Yes that's tough one. If you want to slice an array - use array unit's count for that. But if you want to slice a *string* (substring, search, etc) - use character's count for that.

Maybe there should be interchangeable types - string and char[]. For different length, slice, find, etc. behaviors? I mean it could be same actual type, but different contexts for properties.

And besides, string as opposite to char[] is more pleasant for my eyes =)
July 31, 2006
Serg Kovrov wrote:
> * Oskar Linde:
>> Counting the number of characters is also a rather expensive
>> operation. 
> 
> Indeed. Store once as property (and update as needed) is better than calculate it each time you need it.

Store where?
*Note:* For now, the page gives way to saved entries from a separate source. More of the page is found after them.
DFT results

* YGaO3 (space group R32): HSE06 (remark: doubtful) hole mass (harmonic mean over directions) 1.933 m_e
* Be2CdZnSe4 (space group #38): rMGGAC hole mass (harmonic mean over directions) 0.457 m_e
* PbCd4Se5 (space group #82): PBEsol (remark: doubtful) hole mass (harmonic mean over directions) 0.884 m_e
* Sc2NbVO7 (space group Cm): HSE06 hole mass (harmonic mean over directions) 3.039 m_e, shear modulus (Hill average) 49.44 GPa, Young's modulus (Hill average) 132.2 GPa, highest zone-centre vibration of the computed cell 943.0 cm⁻¹, largest spin moment on one atom 1.544 μB, Poisson's ratio (Hill average) 0.338
* Mg3BeS4 (space group R-3m): PBEsol (remark: doubtful) hole mass (harmonic mean over directions) 0.561 m_e
* ScCuSnS3 (space group #11): PBEsol hole mass (harmonic mean over directions) 0.520 m_e, shear modulus (Hill average) 22.98 GPa, Young's modulus (Hill average) 59.80 GPa, Poisson's ratio (Hill average) 0.301, longitudinal speed of sound in a polycrystal 4.120 km/s
* RaBe2AsP (space group Cmcm): r2SCAN hole mass (harmonic mean over directions) 0.247 m_e, highest zone-centre vibration of the computed cell 550.8 cm⁻¹, energy of mixing from RaBe2P2 and RaBe2As2 in the I4/mmm structure 0.793 meV/atom
* Na5H4F (space group #166): r2SCAN hole mass (harmonic mean over directions) 2.319 m_e
* Te2P2S (space group R-3m): BEEF-vdW hole mass (harmonic mean over directions) 0.317 m_e, shear modulus (Hill average) 20.03 GPa, Young's modulus (Hill average) 49.06 GPa, elastic constant C11 107.7 GPa, elastic constant C12 20.33 GPa
* CsTlK2I4 (space group P2/m): r2SCAN (remark: doubtful) hole mass (harmonic mean over directions) 2.224 m_e
* GaAl2NP2 (space group #44): PBEsol hole mass (harmonic mean over directions) 0.518 m_e, shear modulus (Hill average) 57.40 GPa, Young's modulus (Hill average) 145.7 GPa, Poisson's ratio (Hill average) 0.270, Vickers hardness (empirical estimate) 8.667 GPa
* Sn2PbGeSe2Te2 (space group #6): LDA hole mass (harmonic mean over directions) 0.297 m_e, shear modulus (Hill average) 19.02 GPa, Young's modulus (Hill average) 48.13 GPa, highest zone-centre vibration of the computed cell 188.2 cm⁻¹, Poisson's ratio (Hill average) 0.265
* Cs3AgO2 (space group #72): r2SCAN (remark: doubtful) hole mass (harmonic mean over directions) 2.834 m_e
* Mg2Pb4Se5Te (space group #156): r2SCAN+SOC hole mass (harmonic mean over directions) 0.625 m_e
* Tl2Na2TiTe4 (space group #21): PBEsol hole mass (harmonic mean over directions) 0.960 m_e
* SrBaNI (space group #187): r2SCAN (remark: doubtful) hole mass (harmonic mean over directions) 3.256 m_e
* In3GaAl2P6 (space group #156): r2SCAN hole mass (harmonic mean over directions) 0.331 m_e
* AgAuBr4 (space group #15): r2SCAN+D3(BJ) hole mass (harmonic mean over directions) 1.004 m_e, highest zone-centre vibration of the computed cell 240.3 cm⁻¹
* LiAg2BiCl6 (space group R3): PBEsol (remark: doubtful) hole mass (harmonic mean over directions) 1.957 m_e
* LiTaOsSi (space group #216): MS2 hole mass (harmonic mean over directions) 0.500 m_e
* In2Al4P3Sb3 (space group #156): PBEsol hole mass (harmonic mean over directions) 0.189 m_e, shear modulus (Hill average) 31.39 GPa, Young's modulus (Hill average) 80.44 GPa, elastic constant C11 109.0 GPa, elastic constant C12 39.82 GPa
* indium orthoarsenate (InAsO4) (space group #88): r2SCAN (remark: doubtful) hole mass (harmonic mean over directions) 2.806 m_e
* Ca2AlNbO6 (space group #225): vdW-DF-cx hole mass (harmonic mean over directions) 1.147 m_e, shear modulus (Hill average) 116.5 GPa, Young's modulus (Hill average) 289.2 GPa, elastic constant C11 351.0 GPa, elastic constant C12 104.2 GPa, elastic constant C44 112.1 GPa
* LuGa3Al2P6 (space group #156): r2SCAN hole mass (harmonic mean over directions) 0.374 m_e
* ZnInAlSe3Te (space group #1): WC hole mass (harmonic mean over directions) 0.266 m_e
* K2V2Br5Cl (space group #38): HISS (remark: not the ground state; doubtful) hole mass (harmonic mean over directions) 4.475 m_e
* BiSb3S4Te2 (space group #6): optB86b-vdW (remark: doubtful) hole mass (harmonic mean over directions) 0.385 m_e
* SrSnF6 (space group #166): mTASK (remark: doubtful) hole mass (harmonic mean over directions) 2.770 m_e
* Ga7P5As2 (space group #160): r2SCAN hole mass (harmonic mean over directions) 0.243 m_e
* LiSiNO (space group #160): PBEsol (remark: doubtful) hole mass (harmonic mean over directions) 1.756 m_e
* SrBi2S4 (space group #166): r2SCAN+rVV10+SOC hole mass (harmonic mean over directions) 0.594 m_e
* CsK2I3 (space group P-3m1): PBEsol hole mass (harmonic mean over directions) 1.153 m_e, shear modulus (Hill average) 5.44 GPa, Young's modulus (Hill average) 14.08 GPa, elastic constant C11 17.93 GPa, elastic constant C12 6.28 GPa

First-principles data

monoclinic CdZnSeTe in Pm by PBE => computed minimum direct band gap 0.564 eV
tetragonal Mg$_{3}$PdCu$_{8}$ in P$\bar{4}$m2, strained +6.75% in shear between [100] and [001] by PBEsol (remark: doubtful) => strain energy per atom 11.11 meV/atom
monoclinic MgMnZnN$_{3}$ in Cc by PET-OMat-S (machine-learned potential) => G$_{VRH}$ 53.42 GPa, Young's modulus (Voigt–Reuss–Hill average) 141.7 GPa, Poisson's ratio from the Hill-averaged bulk and shear moduli 0.326, longitudinal sound speed in the polycrystalline material 6.867 km s⁻¹, polycrystalline transverse sound velocity 3.487 km s⁻¹, Debye temperature derived from elastic moduli 511.7 K
rhombohedral LAO in R$\bar{3}$c, +1.6% equibiaxial strain in (0001) by PET-OMat-S (machine-learned potential) => strain energy per atom 7.073 meV/atom, mean biaxial stress (tension positive) 6.194 GPa
rhombohedral AgLaO$_{2}$ in R$\bar{3}$m, with the lattice vectors of KLaO$_{2}$ by PBE => direction-averaged hole mass m$_{h}$ (harmonic mean) 0.971 m_e
orthorhombic AlBN$_{2}$ in Pmm2, P = 2 GPa by r2SCAN+D3(BJ) => maximum first-shell N–neighbour separation r$_{max}$ 1.738 Å, change in cell volume -5.304 %
CaSnCl4 in P4/nmm, at 3 GPa by LDA => electron effective mass m* 0.51 m_e
trigonal Pb$_{3}$SiC$_{2}$ in P3m1, P = 3 GPa by PBE => N(E) within ~0.2 eV of E$_{F}$ 0.343 states/eV per atom
barium monoferrite (BaFe$_{2}$S$_{4}$), +2.4% (001) biaxial strain, out-of-plane dimension fixed by r2SCAN+rVV10 (remark: doubtful) => electron effective mass m* 2.86 m_e
hexagonal Al$_{2}$SbI in P$\bar{6}$m2 by rev-vdW-DF2 => N(E) within ~0.2 eV of E$_{F}$ 0.396 states/eV per atom
rock-salt barium sulphide, [001] axis strained uniaxially by +2% by PBEsol => volume per atom 32.4 Å³ per atom [experimental value: unstrained BaS (Fm-3m): volume 32.58 Å³/atom (diffraction)]
hexagonal SrBe$_{3}$O$_{4}$ in P$\bar{6}$2c by r2SCAN => volume per atom 10.2 Å³ per atom [experimental value: volume 10.21 Å³/atom (diffraction)]
monoclinic Ta$_{3}$IrSi$_{4}$ in Pm by PBEsol => E$_{f}$ -0.40 eV/atom
tetragonal PZT 50/50 (Pb$_{2}$ZrTiO$_{6}$) in P4/mmm by PBEsol (remark: doubtful) => electron effective mass m* 0.75 m_e
tetragonal NaCuS in P4/nmm by r2SCAN => G$_{VRH}$ 28.98 GPa, Young's modulus (Voigt–Reuss–Hill average) 73.98 GPa, C11 108.6 GPa, C12 21.63 GPa, C13 36.86 GPa
cupric fluoride (CuF$_{2}$), nanosheet, both in-plane lattice constants changed by -1.2% by PBEsol+U => valence band maximum below the vacuum level 8.92 eV
cubic nickel(II) orthosilicate (Ni$_{2}$SiO$_{4}$) in Fd$\bar{3}$m, -1.2% equibiaxial strain in (111) by MACE-MPA-0 (machine-learned potential) => volume per atom 9.5 Å³ per atom [experimental value: unstrained Ni2SiO4 (Fd-3m): volume 9.30 Å³/atom (296 K, diffraction)]
TlKMnF4 in I4mm by r2SCAN => direction-averaged hole mass m$_{h}$ (harmonic mean) 1.237 m_e, maximum local spin moment 4.607 Bohr magnetons
monoclinic In$_{2}$AlAsSb$_{2}$ in C2/m by PBE => E$_{f}$ 0.03 eV/atom
orthorhombic Al$_{3}$As$_{2}$Sb in Imm2 by PBEsol => density 3.917 g/cm³, average distance from each atom to its closest neighbor 2.492 Å, cell length a 4.134 Å, lattice parameter b 12.39 Å, unit cell dimension c 5.835 Å, average distance from the Al site to its 4 nearest neighbors 2.532 Å
tetragonal Hf$_{3}$NbO$_{8}$ in P$\bar{4}$m2, +1% equibiaxial strain in (001) by r2SCAN (remark: doubtful: the average over energy may be far from the value at the Fermi level itself, and can even change the other way) => N(E) within ~0.4 eV of E$_{F}$ 0.254 states/eV per atom
rhombohedral yttrium orthoaluminate (YAlO$_{3}$) in R$\bar{3}$c, +2.25% equibiaxial strain in (0001) by PBEsol => volume per atom 10.4 Å³ per atom [experimental value: unstrained YAlO3 (P63/mmc): volume 12.34 Å³/atom (diffraction)]
hieratite (potassium fluorosilicate) by HSE06@PBE => computed bandgap 9.94 eV [experimental value: optical gap 9.6 eV (powder, 7.3 K, exciton peak in synchrotron VUV luminescence excitation spectrum)]
cubic ScCd$_{3}$Ag$_{4}$ in Im$\bar{3}$m by PBE => density 8.578 g/cm³, average distance from each atom to its closest neighbor 2.946 Å, cell length a 6.804 Å, average distance from the Cd site to its 8 nearest neighbors 2.946 Å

DFT results

At the PBEsol on HSE06 geometries level, N on O's site in rutile SnO2 (space group P42/mnm) (charge +2, spin 1/2, about C1 symmetry, nucleus: N with 1 O at 1.40 Å and 2 Sn at 2.06 to 2.25 Å, part of the defect and with the most spin) (remark: this charge is never the stable one) shows an isotropic ¹⁴N hfcc of 29.3 MHz, a dipolar hyperfine coupling T of ¹⁴N (A∥ = A_iso + 2T) of 36.2 MHz, a ¹⁴N NQCC of -4.40 MHz and a N↑ − N↓ in the atom's Voronoi cell of 0.706 electrons.

According to r2SCAN on HSE06 geometries, a Cu substitutional on Si in Si2N2O (space group Cmc21, orthorhombic) (charge +1, spin 2, about C1 symmetry, nucleus: N with 2 Si at 1.74 to 1.75 Å and 1 Cu at 1.88 Å, 1.88 Å from the atom with the most spin) (remark: in a test radical the isotropic part was over 25% off the all-electron value) has an isotropic ¹⁴N hfcc of 14.6 MHz and a dipolar hyperfine coupling T of ¹⁴N (A∥ = A_iso + 2T) of 5.53 MHz.

At the DD-PBE0 on HSE06 geometries level, a Sb substitutional on N in beta-Si3N4 (charge -1, spin 1/2, on the N site with 3 Si at a mean 1.74 Å, about Cs symmetry, nucleus: N with 3 Si at 1.68 to 1.83 Å, 1.83 Å from the atom with the most spin, mean of 2 alike) (remark: this charge is never the stable one) shows an isotropic ¹⁴N hfcc of 58.3 MHz, a dipolar hyperfine coupling T of ¹⁴N (A∥ = A_iso + 2T) of 3.76 MHz, a ¹⁴N NQCC of -1.88 MHz and a N↑ − N↓ in the atom's Voronoi cell of 0.097 electrons.

At the PBEsol on HSE06 geometries level, a N vacancy defect paired with an O substitutional on N in w-AlN (charge +1, spin 1/2, about Cs symmetry, nucleus: N with 4 Al at 1.88 to 1.90 Å, 3.56 Å from the atom with the most spin, mean of 2 alike) shows an isotropic ¹⁴N hfcc of 11.2 MHz, a dipolar hyperfine coupling T of ¹⁴N (A∥ = A_iso + 2T) of 1.24 MHz, a ¹⁴N NQCC of -0.32 MHz and a N↑ − N↓ in the atom's Voronoi cell of 0.030 electrons.

According to r2SCAN on HSE06 geometries, an As vacancy defect paired with a N substitutional on As in ZB GaAs (charge 0, spin 1/2, about C1 symmetry, nucleus: N with 4 Ga at 2.04 to 2.07 Å, part of the defect, 2.07 Å from the atom with the most spin) (remark: this charge is never the stable one; in a test radical the isotropic part was over 25% off the all-electron value) has an isotropic ¹⁴N hfcc of 37.1 MHz and a dipolar hyperfine coupling T of ¹⁴N (A∥ = A_iso + 2T) of 3.23 MHz.

According to HSE06, the H interstitial paired with a Ga vacancy defect in α-GaN (charge 0, spin 1, about Cs symmetry, nucleus: N with 3 Ga at 1.93 to 1.94 Å, with the most spin, mean of 2 alike) has an isotropic ¹⁴N hfcc of 17.4 MHz, a dipolar hyperfine coupling T of ¹⁴N (A∥ = A_iso + 2T) of 18.8 MHz, a ¹⁴N NQCC of 4.21 MHz, an EFG asymmetry parameter η of 0.04, a N↑ − N↓ in the atom's Voronoi cell of 0.827 electrons and an integrated s spin density inside the atomic PAW sphere of 0.023 electrons.

At the HSE06 level, interstitial N in diamond cubic Si (space group Fd-3m) (charge 0, spin 1/2, about Cs symmetry, nucleus: N with 3 Si at 1.73 to 1.78 Å, part of the defect, 1.73 Å from the atom with the most spin) (remark: rough, as it's sensitive to the k-mesh) shows an isotropic ¹⁴N hfcc of 5.27 MHz and a dipolar hyperfine coupling T of ¹⁴N (A∥ = A_iso + 2T) of 1.10 MHz.

According to DD-PBE0 on HSE06 geometries, a N substitutional on O in anatase TiO2 (charge 0, spin 1/2, about C2v symmetry, nucleus: N with 3 Ti at 1.98 to 2.07 Å, part of the defect and with the most spin) (remark: this charge is never the stable one) has an isotropic ¹⁴N hfcc of 16.8 MHz, a dipolar hyperfine coupling T of ¹⁴N (A∥ = A_iso + 2T) of 35.1 MHz, a ¹⁴N NQCC of 5.83 MHz and a N↑ − N↓ in the atom's Voronoi cell of 0.813 electrons.

At the PBEsol on HSE06 geometries level, the H interstitial paired with a B vacancy defect in h-BN (space group P63/mmc, hexagonal) (at the measured lattice, charge -1, spin 1/2, about C2v symmetry, nucleus: N with 1 H at 1.02 Å and 2 B at 1.40 Å, 2.7 Å from the atom with the most spin) shows an isotropic ¹⁴N hfcc of -3.56 MHz, a dipolar hyperfine coupling T of ¹⁴N (A∥ = A_iso + 2T) of 0.24 MHz, a ¹⁴N NQCC of 0.06 MHz and a N↑ − N↓ in the atom's Voronoi cell of -0.002 electrons.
{"compound": "monoclinic PbGe2Br6", "space_group": "C2/m", "system": "free-standing 2D crystal, thickness of 3 layers", "method": "HISS", "calculated minimum direct band gap [eV]": 3.506}
{"compound": "monoclinic Hf2SnSe6", "space_group": "C2/m", "system": "free-standing 2D crystal, thickness of 2 layers", "method": "HSE06+D3", "calculated minimum direct band gap [eV]": 1.635}
{"compound": "rhombohedral CdS (cadmium sulfide)", "space_group": "R3m", "method": "HSE06", "calculated minimum direct band gap [eV]": 2.150, "expt.": "CdS (wurtzite, P63mc): band gap 2.42 eV (at Γ)"}
{"compound": "monoclinic ordered PtS0.5Te1.5", "space_group": "C2/m", "system": "free-standing 2D crystal, number of layers: 1", "method": "HSE06+D3(BJ)", "calculated minimum direct band gap [eV]": 1.017}
{"compound": "monoclinic K2Sn3Te5(100) slab", "space_group": "C2/m", "system": "thickness t = 13.6 Å", "method": "PBEsol+D3(BJ)", "calculated minimum direct band gap [eV]": 0.349}
{"compound": "rhombohedral ordered Mg0.5Hg0.5I(11-20) slab", "space_group": "R-3m", "system": "thickness t = 10.2 Å", "method": "sX-LDA", "calculated minimum direct band gap [eV]": 2.269}
{"compound": "RaCd2P2", "space_group": "P-3m1", "system": "(11-20) surface, 11.0 Å film", "method": "HSE06", "calculated minimum direct band gap [eV]": 1.076}
{"compound": "trigonal Ag2HfCl6", "space_group": "P-31m", "system": "free-standing 2D crystal, thickness of 4 layers", "method": "HSE06+D3", "calculated minimum direct band gap [eV]": 4.157}
{"compound": "orthorhombic Pb4CdS5(010) slab", "space_group": "Immm", "system": "thickness t = 11.7 Å", "method": "HSE06", "calculated minimum direct band gap [eV]": 1.821}
{"compound": "monoclinic ScAgF4(010) slab", "space_group": "P2_1/c", "system": "thickness t = 12.9 Å", "method": "HSE06", "calculated minimum direct band gap [eV]": 4.530}
{"compound": "monoclinic Ga2Al5N7(001) slab", "space_group": "C2/m", "system": "thickness t = 12.8 Å", "method": "HSE06", "calculated minimum direct band gap [eV]": 2.984}
{"compound": "monoclinic CsMgTlTe2", "space_group": "C2/m", "method": "PBEsol", "calculated minimum direct band gap [eV]": 1.712}
{"compound": "MgPbSnS3", "space_group": "P3m1", "system": "(11-20) surface, 4.0 Å film", "method": "LDA", "calculated minimum direct band gap [eV]": 2.232}
{"compound": "Li3BrI2", "space_group": "Imm2", "system": "(010) surface, 13.1 Å film", "method": "HSE12s", "calculated minimum direct band gap [eV]": 5.383}
{"compound": "rhombohedral Mg2Pb2SnS5(11-20) slab", "space_group": "R3m", "system": "thickness t = 7.9 Å", "method": "HSE06", "remark": "doubtful: the cells may differ in a second way, such as a distortion that only some of them made, so their differences needn't come from the stated change", "calculated minimum direct band gap [eV]": 2.510}
{"compound": "monoclinic Ga4N2PAs(010) slab", "space_group": "Cm", "system": "thickness t = 5.3 Å", "method": "LDA", "calculated minimum direct band gap [eV]": 1.006}
{"compound": "monoclinic K2HgTe2(001) slab", "space_group": "C2/m", "system": "thickness t = 8.4 Å", "method": "HSE06", "calculated minimum direct band gap [eV]": 2.643}
{"compound": "Mg6S5Se", "space_group": "C2/m", "method": "SCAN+rVV10", "calculated minimum direct band gap [eV]": 3.286}
{"compound": "orthorhombic Mg2SiO4 (magnesium orthosilicate)", "space_group": "Fddd", "system": "(001) surface plane, thickness t = 5.4 Å", "method": "PBEsol", "calculated minimum direct band gap [eV]": 3.330, "expt.": "bulk Mg2SiO4 (forsterite, Pnma): band gap 8.7 eV (300 K, normal-incidence specular reflectance)"}
{"compound": "trigonal CaZn2P2(10-11) slab", "space_group": "P-3m1", "system": "thickness t = 6.1 Å", "method": "LDA", "calculated minimum direct band gap [eV]": 0.866}
{"compound": "beta-HCoO2", "method": "HSE06", "calculated minimum direct band gap [eV]": 4.194}
{"compound": "orthorhombic BaAu2SnS4(010) slab", "space_group": "I222", "system": "thickness t = 3.8 Å", "method": "HSE06", "calculated minimum direct band gap [eV]": 3.217}
{"compound": "CaLaAgTe3", "space_group": "P21/m", "system": "(010) surface, 6.5 Å film", "method": "HSE06", "calculated minimum direct band gap [eV]": 1.336}
{"compound": "tetragonal ThNAt", "space_group": "P4/nmm", "system": "free-standing 2D crystal, number of layers: 1", "method": "r2SCAN+D3(BJ)", "calculated minimum direct band gap [eV]": 3.086}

You can't put it in the array data itself without breaking slicing, and you putting it in the reference introduces problems with it getting out of date if the array is modified through another reference (without enforcing COW, that is).
July 31, 2006
Serg Kovrov wrote:
> * Oskar Linde:
> 
>> Having char[].length return something other than the actual number
>> of char-units would break it's array semantics.
> 
> 
> Yes, I see. Thats why I do not like much char[] as substitute for string
> type.
> 
>> It is actually not very often that you need to count the number
>> of characters as opposed to the number of (UTF-8) code units.
> 
> 
> Why not use separate properties for that?
> 
>> Counting the number of characters is also a rather expensive
>> operation. 
> 
> 
> Indeed. Store once as property (and update as needed) is better than calculate it each time you need it.
> 
>> All the ordinary operations (searching, slicing, concatenation, sub-string  search, etc) operate on code units rather than
>> characters.
> 
> 
> Yes that's tough one. If you want to slice an array - use array unit's count for that. But if you want to slice a *string* (substring, search, etc) - use character's count for that.
> 
> Maybe there should be interchangeable types - string and char[]. For different length, slice, find, etc. behaviors? I mean it could be same actual type, but different contexts for properties.
> 
> And besides, string as opposite to char[] is more pleasant for my eyes =)


I say this calls for a proper *standard* String class ... <g>
July 31, 2006
* Frits van Bommel:
> Serg Kovrov wrote:
>> * Oskar Linde:
>>> Counting the number of characters is also a rather expensive
>>> operation. 
>>
>> Indeed. Store once as property (and update as needed) is better than calculate it each time you need it.
> 
> Store where? You can't put it in the array data itself without breaking slicing, and you putting it in the reference introduces problems with it getting out of date if the array is modified through another reference (without enforcing COW, that is).

Need to say that I no not have an idea where to store it, neither where current length property stored. I'm really glad that compiler do it for me.

As language user I just want to be confident that compiler do it wisely, and focus on my domain problems.